PBBM says ICC threat to sovereignty, gov't will not cooperate in probe

President Ferdinand Romualdez Marcos Jr. leads the official launch of the lung transplant program of the Lung Center of the Philippines and National Kidney Transplant Institute at the Lung Center of the Philippines in Quezon City on 23 January 2024.
President Ferdinand Romualdez Marcos Jr. leads the official launch of the lung transplant program of the Lung Center of the Philippines and National Kidney Transplant Institute at the Lung Center of the Philippines in Quezon City on 23 January 2024. Yummie Dingding | PPA POOL

President Ferdinand Marcos Jr. on Tuesday said that the International Criminal Court is a threat to the country's sovereignty as he reiterated his stance that he does not recognize the jurisdiction of the ICC in the Philippines.

In a media interview after launching the Lung Transplant Program of the Lung Center of the Philippines, Marcos said that the government will not lift a finger to assist ICC in any way on the investigation into the Philippines' war on drugs.

"Let me say this for the 100th time," Marcos declared, "I do not recognize the jurisdiction of the ICC in the Philippines. I consider this a blatant threat to our sovereignty."

Despite acknowledging that ordinary individuals – including ICC representatives – are allowed to visit the Philippines, Marcos made it clear that the government would not cooperate in the investigation "in any way, shape, or form."

Marcos also vowed they are closely monitoring the ICC personnel closely to ensure they do not come into contact with any government agency.

"If they attempt to contact any government agency, whether it be the police or local government, they should not be responded to. That is our response. We do not recognize your jurisdiction; therefore, we will not assist in any way, shape, or form in any investigation that the ICC is doing in the Philippines," Marcos said.

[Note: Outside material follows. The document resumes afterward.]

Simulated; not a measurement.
{"material": "amorphous Si₆₈B₃₂ oxide", "family": "silicate glasses and oxynitrides", "design": {"base": "Si", "second": "B", "second_percent": 32, "third": null, "third_percent": 0, "fourth": null, "fourth_percent": 0, "nitrogen": 0}, "nominal_atomic_percent": {"B": 11.27, "O": 64.79, "Si": 23.94}, "method": "One cell of this glass, which learned potentials quenched from the melt and DFT then relaxed. One cell's values scatter about the glass's. Springs kept the hot anions from pairing. So fast a quench leaves more disorder than a real glass has, and the composition may really crystallise or unmix. VASP then calculated the cells in r²SCAN+rVV10 at one k-point, without spin. A cell counts as relaxed if no force is over 0.15 eV/Å. A learned potential proposes how the ions follow a strain or a field, and directions in which it slides are pinned. That can leave one cell's modulus a fifth too high. The moduli are Voigt's averages, an upper bound. Neighbours are counted within 1.32 times the cation's usual distance to its three nearest anions, and their means are over the cations. The mean bond length averages each kind of bond's median. The formation energy is from the elements' crystals and molecules, whose runs had their own cutoff and k-meshes, with no correction. The electrons' responses are plain r²SCAN's. The spectrum is of independent electrons on a finer mesh, with the empty bands raised by HSE06's shift. Tauc's line is fitted where α is 30,000 to 200,000 per cm, and no gap is given where it ends well below the cells' lowest transitions. The index is at 633 nm, from ε∞ in a finite field, with that spectrum's dispersion.", "check_against_measurements": {"summary": "Against measurements on dense films and bulk glasses of oxides and oxynitrides, this method's mean error, and its root-mean-square error in a change, were: density 1% low and 5% (45 cases); Young's modulus 18% low and 21% (29 cases); index 1% high and 3% (34 cases); dielectric constant κ 3% low and 37% (76 cases); Tauc gap 13% low and 23% (31 cases, and 1 with no value). Over amorphous materials of all sorts, they were 1% high and 2% for 50 bond lengths, and 1% high and 13% for 53 coordination numbers. No formation energy or thermal conductivity was compared.", "properties": {"density": {"bar": "met", "least_change_taken_as_resolved": "12%"}, "Young's modulus": {"bar": "missed, with an error in a change of 21% (23% among films), against a bar of 11% and 64% for predicting no change", "least_change_taken_as_resolved": "26%"}, "refractive index": {"bar": "missed, with an error in a change of 4.1% among films, against a bar of 3.5% and 19% for predicting no change", "least_change_taken_as_resolved": "7%"}, "dielectric constant κ": {"bar": "missed, with an error in a change of 37% (45% among films), against a bar of 15% and 90% for predicting no change", "least_change_taken_as_resolved": "57%"}, "Tauc gap": {"bar": "missed, with an error in a change of 23%, against a bar of 9% and 39% for predicting no change", "least_change_taken_as_resolved": "26%"}, "mean bond length": {"bar": "missed, with an error in a change of 2.7% among films, against a bar of 2% and 22% for predicting no change", "least_change_taken_as_resolved": "4%"}, "mean coordination number": {"bar": "missed, with an error in a change of 13% (15% among films), against a bar of 10% and 69% for predicting no change", "least_change_taken_as_resolved": "17%"}}}, "atoms_in_the_cell": {"B": 12, "O": 66, "Si": 24}, "density_g_per_cm3": 2.007, "youngs_modulus_gpa": 43.679, "mean_coordination": 3.667, "mean_bond_length_angstrom": 1.553, "formation_energy_ev_per_atom": -2.797, "static_dielectric_constant": 3.402, "refractive_index": 1.439, "tauc_gap_ev": 8.137, "bulk_modulus_gpa": 24.806, "shear_modulus_gpa": 18.101, "electronic_dielectric_constant": 2.051, "hse06_gap_between_levels_at_gamma_ev": 7.37, "failures": [], "structure_from_the_learned_potential": {"cubic_cell_side_angstrom": 11.545, "positions_angstrom": {"B": [[0.794, 6.936, 10.595], [6.658, 5.994, 6.272], [8.606, 7.622, 6.082], [4.051, 3.363, 5.177], [9.056, 4.72, 9.5], [2.266, 4.25, 4.033], [6.796, 4.602, 8.326], [8.822, 4.208, 0.225], [4.91, 5.767, 4.523], [4.66, 3.744, 9.313], [1.27, 6.444, 4.763], [11.1, 2.716, 6.583]], "O": [[6.365, 2.65, 0.693], [10.982, 3.549, 3.091], [2.111, 7.527, 4.931], [1.987, 3.76, 0.169], [1.344, 3.766, 9.147], [3.81, 4.549, 9.998], [1.781, 6.061, 10.297], [7.846, 6.586, 6.491], [7.306, 1.1, 10.186], [0.792, 8.14, 9.942], [8.885, 4.558, 1.539], [1.638, 1.952, 2.129], [6.004, 4.042, 9.274], [11.382, 1.093, 0.518], [11.397, 6.58, 11.533], [8.716, 5.129, 10.779], [2.814, 3.128, 4.651], [5.547, 0.665, 7.677], [11.092, 2.13, 7.849], [9.304, 8.12, 0.175], [4.137, 6.496, 3.639], [2.908, 0.801, 7.4], [11.427, 4.064, 6.775], [9.807, 0.516, 9.921], [10.408, 10.58, 5.959], [8.025, 0.729, 1.145], [2.276, 4.398, 2.681], [1.821, 5.205, 4.87], [8.16, 4.645, 8.484], [8.887, 2.596, 3.58], [5.811, 1.95, 3.321], [6.206, 5.065, 7.173], [9.168, 7.728, 4.834], [5.895, 6.415, 5.217], [7.053, 11.153, 3.348], [10.83, 2.075, 5.433], [8.846, 2.884, 11.401], [7.381, 9.749, 1.124], [1.367, 10.926, 1.955], [0.061, 8.599, 6.41], [4.777, 4.427, 4.7], [8.915, 8.535, 7.048], [3.983, 2.653, 1.519], [1.759, 10.088, 8.352], [9.891, 10.53, 0.491], [10.072, 7.039, 2.375], [4.157, 2.623, 8.736], [1.538, 10.79, 5.775], [9.176, 5.269, 4.012], [0.499, 10.706, 10.51], [0.289, 9.491, 3.832], [10.665, 9.679, 8.602], [4.565, 2.557, 6.145], [7.109, 0.951, 5.594], [11.504, 6.573, 4.483], [2.595, 8.648, 2.693], [3.799, 9.971, 6.777], [10.376, 4.428, 9.286], [0.265, 8.657, 1.361], [8.097, 10.067, 10.18], [4.84, 11.465, 4.748], [11.037, 0.845, 3.149], [5.489, 0.283, 1.364], [8.046, 11.445, 7.921], [4.487, 8.868, 4.559], [6.341, 10.075, 6.302]], "Si": [[5.36, 1.894, 1.738], [3.353, 7.899, 3.94], [10.29, 9.359, 7.07], [8.639, 9.582, 0.09], [0.579, 9.613, 9.334], [2.47, 10.816, 7.108], [11.474, 3.657, 8.396], [8.316, 11.545, 9.514], [10.777, 11.508, 11.098], [10.473, 2.166, 3.873], [4.285, 1.653, 7.461], [2.215, 4.511, 10.303], [10.628, 7.612, 0.981], [0.578, 0.79, 1.929], [4.866, 10.051, 5.577], [6.967, 11.184, 1.741], [6.803, 0.001, 6.892], [10.0, 6.67, 3.938], [2.47, 3.205, 1.6], [0.26, 9.885, 5.38], [6.217, 0.675, 4.26], [1.16, 9.408, 2.465], [7.626, 1.855, 0.046], [9.403, 4.053, 2.978]]}}, "structure_relaxed_by_dft": {"cubic_cell_side_angstrom": 11.545, "positions_angstrom": {"B": [[0.796, 6.944, 10.584], [6.629, 6.011, 6.304], [8.588, 7.64, 6.059], [4.03, 3.35, 5.18], [9.089, 4.742, 9.522], [2.239, 4.245, 4.047], [6.812, 4.622, 8.367], [8.85, 4.19, 0.236], [4.883, 5.761, 4.535], [4.686, 3.74, 9.332], [1.262, 6.454, 4.772], [11.129, 2.688, 6.598]], "O": [[6.36, 2.655, 0.68], [11.014, 3.515, 3.124], [2.11, 7.537, 4.936], [1.991, 3.784, 0.166], [1.375, 3.78, 9.138], [3.829, 4.555, 10.0], [1.797, 6.081, 10.283], [7.818, 6.617, 6.488], [7.284, 1.079, 10.177], [0.773, 8.151, 9.937], [8.921, 4.492, 1.561], [1.654, 1.947, 2.101], [6.034, 4.03, 9.309], [11.357, 1.098, 0.529], [11.398, 6.575, 11.519], [8.777, 5.141, 10.813], [2.787, 3.119, 4.66], [5.549, 0.656, 7.667], [11.124, 2.122, 7.883], [9.295, 8.114, 0.176], [4.119, 6.489, 3.638], [2.91, 0.801, 7.421], [11.452, 4.045, 6.774], [9.792, 0.516, 9.917], [10.408, 10.611, 5.938], [8.013, 0.732, 1.138], [2.251, 4.401, 2.692], [1.803, 5.21, 4.88], [8.174, 4.691, 8.519], [8.915, 2.553, 3.61], [5.813, 1.958, 3.318], [6.197, 5.09, 7.225], [9.15, 7.714, 4.809], [5.844, 6.416, 5.256], [7.038, 11.147, 3.339], [10.865, 2.036, 5.456], [8.826, 2.88, 11.361], [7.364, 9.753, 1.109], [1.38, 10.917, 1.915], [0.047, 8.617, 6.387], [4.756, 4.417, 4.704], [8.897, 8.579, 7.006], [3.988, 2.695, 1.526], [1.75, 10.09, 8.345], [9.875, 10.529, 0.489], [10.072, 6.998, 2.362], [4.182, 2.622, 8.748], [1.54, 10.804, 5.77], [9.202, 5.236, 4.032], [0.486, 10.716, 10.504], [0.3, 9.509, 3.817], [10.654, 9.685, 8.584], [4.551, 2.547, 6.147], [7.113, 0.945, 5.584], [11.496, 6.594, 4.49], [2.584, 8.63, 2.675], [3.794, 9.973, 6.769], [10.403, 4.438, 9.279], [0.246, 8.649, 1.357], [8.099, 10.053, 10.164], [4.833, 11.475, 4.746], [11.081, 0.816, 3.165], [5.473, 0.3, 1.36], [8.047, 11.438, 7.91], [4.473, 8.878, 4.543], [6.337, 10.07, 6.289]], "Si": [[5.354, 1.914, 1.735], [3.346, 7.897, 3.929], [10.279, 9.387, 7.047], [8.627, 9.575, 0.085], [0.566, 9.621, 9.327], [2.467, 10.821, 7.107], [11.5, 3.662, 8.399], [8.306, 11.535, 9.506], [10.761, 11.512, 11.098], [10.503, 2.126, 3.898], [4.288, 1.653, 7.47], [2.233, 4.531, 10.3], [10.62, 7.593, 0.974], [0.593, 0.784, 1.918], [4.859, 10.053, 5.566], [6.95, 11.186, 1.73], [6.803, 11.541, 6.882], [9.997, 6.654, 3.932], [2.466, 3.224, 1.599], [0.259, 9.908, 5.362], [6.215, 0.678, 4.252], [1.158, 9.406, 2.442], [7.612, 1.85, 0.029], [9.432, 4.013, 3.007]]}}, "run_times": ["melt and quench on the learned potential PET-MAD-S 1.6, 6 runs (97 to 102 atoms): 2,838 to 7,536 s each on 4 vCPUs (AMD EPYC, Intel Xeon).", "r²SCAN+rVV10 relaxation in VASP, 6 runs (97 to 102 atoms): 224 to 1,117 s each on 16 vCPUs (AMD EPYC, Intel Xeon).", "r²SCAN response to a field in VASP, 4 runs (97 to 102 atoms): 716 to 1,279 s each on 16 vCPUs (AMD EPYC, Intel Xeon).", "r²SCAN+rVV10 force constants in VASP, 4 runs (97 to 102 atoms): 377 to 779 s each on 16 vCPUs (AMD EPYC, Intel Xeon).", "r²SCAN+rVV10 elastic constants in VASP, 6 runs (97 to 102 atoms): 709 to 1,104 s each on 16 vCPUs (AMD EPYC, Intel Xeon).", "HSE06 levels in VASP, 4 runs (97 to 102 atoms): 144 to 156 s each on 16 vCPUs (AMD EPYC, Intel Xeon).", "r²SCAN optical spectrum in VASP, 4 runs (97 to 102 atoms): 311 to 654 s each on 16 vCPUs (AMD EPYC, Intel Xeon).", "r²SCAN response to a field in VASP (again, by damped steps, as the Born charges had missed their sum rule) (102 atoms): 1,024 s on 16 vCPUs (Intel Xeon)."]}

Former senator Antonio Trillanes said on Sunday that ICC investigators had already arrived the Philippines to collect evidence related to the Duterte administration's drug war.

Trillanes, citing insider information, said that an arrest warrant against former president Rodrigo Duterte will be out soon.

He also suggested that the ICC's return would be aimed at gathering sufficient evidence for individuals at a secondary level of accusation or respondents.

Last Monday, Senator Ronald "Bato" dela Rosa told Marcos to be "man enough" by telling the public that the government have already allowed the entry of ICC investigators into the Philippines.

"What I’m asking for this government is to be man enough to please tell us what is the real score. Just let us know and we don't have problem with that. There's no transaction happening behind the scenes anyway," dela Rosa said.

"If back then you told me they couldn't enter, and now the situation has changed, and you have agreed, please inform us. You are our President. You are our leader. Tell us, we know what to do," Dela Rosa added.